▶ _EXERCISE_
Check each line of the listing below for the string "structures", then give only the number of lines where it occurs.

▶ _MATERIAL FOR THIS EXERCISE_
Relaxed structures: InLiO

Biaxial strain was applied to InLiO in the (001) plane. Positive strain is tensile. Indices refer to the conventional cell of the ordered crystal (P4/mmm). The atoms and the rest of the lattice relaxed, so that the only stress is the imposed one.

...

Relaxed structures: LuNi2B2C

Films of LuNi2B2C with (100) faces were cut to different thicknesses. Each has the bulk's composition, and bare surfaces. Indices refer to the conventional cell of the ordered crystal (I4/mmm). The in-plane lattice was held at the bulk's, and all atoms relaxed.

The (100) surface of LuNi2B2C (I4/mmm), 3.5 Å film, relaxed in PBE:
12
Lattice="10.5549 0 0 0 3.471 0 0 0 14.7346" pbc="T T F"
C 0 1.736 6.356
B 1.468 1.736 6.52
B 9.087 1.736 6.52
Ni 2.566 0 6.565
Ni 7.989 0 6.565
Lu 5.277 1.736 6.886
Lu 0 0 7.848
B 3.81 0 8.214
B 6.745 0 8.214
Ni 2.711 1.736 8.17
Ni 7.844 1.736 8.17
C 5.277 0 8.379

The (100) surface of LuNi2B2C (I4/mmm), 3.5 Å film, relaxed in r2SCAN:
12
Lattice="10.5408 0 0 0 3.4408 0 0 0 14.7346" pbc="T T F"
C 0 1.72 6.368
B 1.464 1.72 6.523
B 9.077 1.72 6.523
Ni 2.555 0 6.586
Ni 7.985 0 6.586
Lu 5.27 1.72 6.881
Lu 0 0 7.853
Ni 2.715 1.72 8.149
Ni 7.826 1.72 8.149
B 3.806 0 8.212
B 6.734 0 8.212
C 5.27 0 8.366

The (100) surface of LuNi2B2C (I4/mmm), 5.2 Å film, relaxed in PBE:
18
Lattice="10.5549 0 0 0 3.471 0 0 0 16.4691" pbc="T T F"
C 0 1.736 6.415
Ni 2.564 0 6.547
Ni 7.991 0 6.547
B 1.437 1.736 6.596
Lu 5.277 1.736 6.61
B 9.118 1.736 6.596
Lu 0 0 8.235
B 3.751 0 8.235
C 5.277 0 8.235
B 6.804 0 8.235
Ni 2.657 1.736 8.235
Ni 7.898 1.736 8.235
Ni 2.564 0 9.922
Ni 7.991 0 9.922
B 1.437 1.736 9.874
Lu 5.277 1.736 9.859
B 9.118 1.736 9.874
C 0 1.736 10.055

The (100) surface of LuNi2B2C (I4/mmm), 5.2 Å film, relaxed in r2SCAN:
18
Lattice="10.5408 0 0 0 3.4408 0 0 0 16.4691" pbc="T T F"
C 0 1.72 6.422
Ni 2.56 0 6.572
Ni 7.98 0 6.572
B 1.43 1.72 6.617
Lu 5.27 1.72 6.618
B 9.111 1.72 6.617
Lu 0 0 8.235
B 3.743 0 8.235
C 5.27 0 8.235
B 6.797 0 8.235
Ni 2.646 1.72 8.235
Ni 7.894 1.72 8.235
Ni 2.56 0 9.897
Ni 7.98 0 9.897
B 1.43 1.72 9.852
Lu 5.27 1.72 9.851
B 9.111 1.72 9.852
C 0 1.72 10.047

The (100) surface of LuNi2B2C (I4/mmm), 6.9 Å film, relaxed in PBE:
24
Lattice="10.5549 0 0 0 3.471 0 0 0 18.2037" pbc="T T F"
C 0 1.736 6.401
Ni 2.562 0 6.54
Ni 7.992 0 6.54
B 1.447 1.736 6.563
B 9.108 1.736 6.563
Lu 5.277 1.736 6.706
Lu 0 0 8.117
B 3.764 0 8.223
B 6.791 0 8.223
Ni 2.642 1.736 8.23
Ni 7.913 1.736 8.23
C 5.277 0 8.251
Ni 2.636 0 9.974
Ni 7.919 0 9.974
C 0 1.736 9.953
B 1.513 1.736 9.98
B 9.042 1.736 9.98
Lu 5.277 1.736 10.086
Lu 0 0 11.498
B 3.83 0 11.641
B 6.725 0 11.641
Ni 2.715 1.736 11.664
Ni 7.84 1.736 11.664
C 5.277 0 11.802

==

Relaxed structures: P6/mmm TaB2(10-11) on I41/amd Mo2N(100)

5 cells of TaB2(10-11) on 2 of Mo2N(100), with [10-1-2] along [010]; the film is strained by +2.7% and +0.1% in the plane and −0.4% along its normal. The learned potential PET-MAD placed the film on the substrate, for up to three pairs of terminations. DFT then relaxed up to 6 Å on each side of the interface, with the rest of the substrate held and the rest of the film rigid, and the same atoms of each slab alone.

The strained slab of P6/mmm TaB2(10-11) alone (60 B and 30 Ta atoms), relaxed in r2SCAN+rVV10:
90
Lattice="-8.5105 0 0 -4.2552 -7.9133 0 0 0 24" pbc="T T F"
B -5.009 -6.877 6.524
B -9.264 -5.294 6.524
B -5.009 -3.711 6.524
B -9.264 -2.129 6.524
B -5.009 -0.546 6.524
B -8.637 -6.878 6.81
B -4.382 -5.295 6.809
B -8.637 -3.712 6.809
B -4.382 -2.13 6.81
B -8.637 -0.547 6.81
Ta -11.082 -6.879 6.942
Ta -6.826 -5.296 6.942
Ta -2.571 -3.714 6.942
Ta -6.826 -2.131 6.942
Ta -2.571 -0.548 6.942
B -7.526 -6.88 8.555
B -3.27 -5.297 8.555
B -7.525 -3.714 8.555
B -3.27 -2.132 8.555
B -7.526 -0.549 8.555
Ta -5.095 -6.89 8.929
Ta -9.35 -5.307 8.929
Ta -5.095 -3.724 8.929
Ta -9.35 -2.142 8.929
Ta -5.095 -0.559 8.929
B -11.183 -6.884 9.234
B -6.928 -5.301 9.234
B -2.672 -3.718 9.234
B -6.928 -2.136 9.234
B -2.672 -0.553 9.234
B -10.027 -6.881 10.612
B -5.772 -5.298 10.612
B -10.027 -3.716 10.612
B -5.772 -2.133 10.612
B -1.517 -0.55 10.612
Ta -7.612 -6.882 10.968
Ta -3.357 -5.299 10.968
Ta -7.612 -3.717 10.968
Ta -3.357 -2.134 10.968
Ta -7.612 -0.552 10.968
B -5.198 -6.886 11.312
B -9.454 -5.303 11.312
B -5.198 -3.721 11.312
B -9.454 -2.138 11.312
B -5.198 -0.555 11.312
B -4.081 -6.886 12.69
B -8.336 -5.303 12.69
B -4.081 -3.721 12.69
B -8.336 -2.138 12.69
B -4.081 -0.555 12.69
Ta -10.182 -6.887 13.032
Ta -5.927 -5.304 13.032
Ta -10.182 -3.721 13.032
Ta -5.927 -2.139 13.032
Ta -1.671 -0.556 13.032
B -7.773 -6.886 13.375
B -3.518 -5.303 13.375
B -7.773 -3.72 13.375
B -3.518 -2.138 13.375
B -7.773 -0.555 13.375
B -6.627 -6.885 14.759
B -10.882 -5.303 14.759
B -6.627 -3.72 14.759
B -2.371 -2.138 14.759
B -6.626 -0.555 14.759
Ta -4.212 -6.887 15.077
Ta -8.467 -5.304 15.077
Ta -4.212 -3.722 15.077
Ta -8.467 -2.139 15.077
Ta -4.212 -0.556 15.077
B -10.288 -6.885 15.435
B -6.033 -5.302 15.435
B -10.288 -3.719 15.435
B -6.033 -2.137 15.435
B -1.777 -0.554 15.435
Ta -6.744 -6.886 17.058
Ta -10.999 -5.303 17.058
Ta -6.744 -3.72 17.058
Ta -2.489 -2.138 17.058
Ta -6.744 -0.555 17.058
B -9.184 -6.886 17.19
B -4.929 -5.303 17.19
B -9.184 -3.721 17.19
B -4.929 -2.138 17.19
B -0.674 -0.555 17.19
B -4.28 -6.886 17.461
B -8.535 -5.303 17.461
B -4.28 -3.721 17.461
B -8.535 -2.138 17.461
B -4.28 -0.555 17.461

▶ _OUTPUT OF THE TASK_
3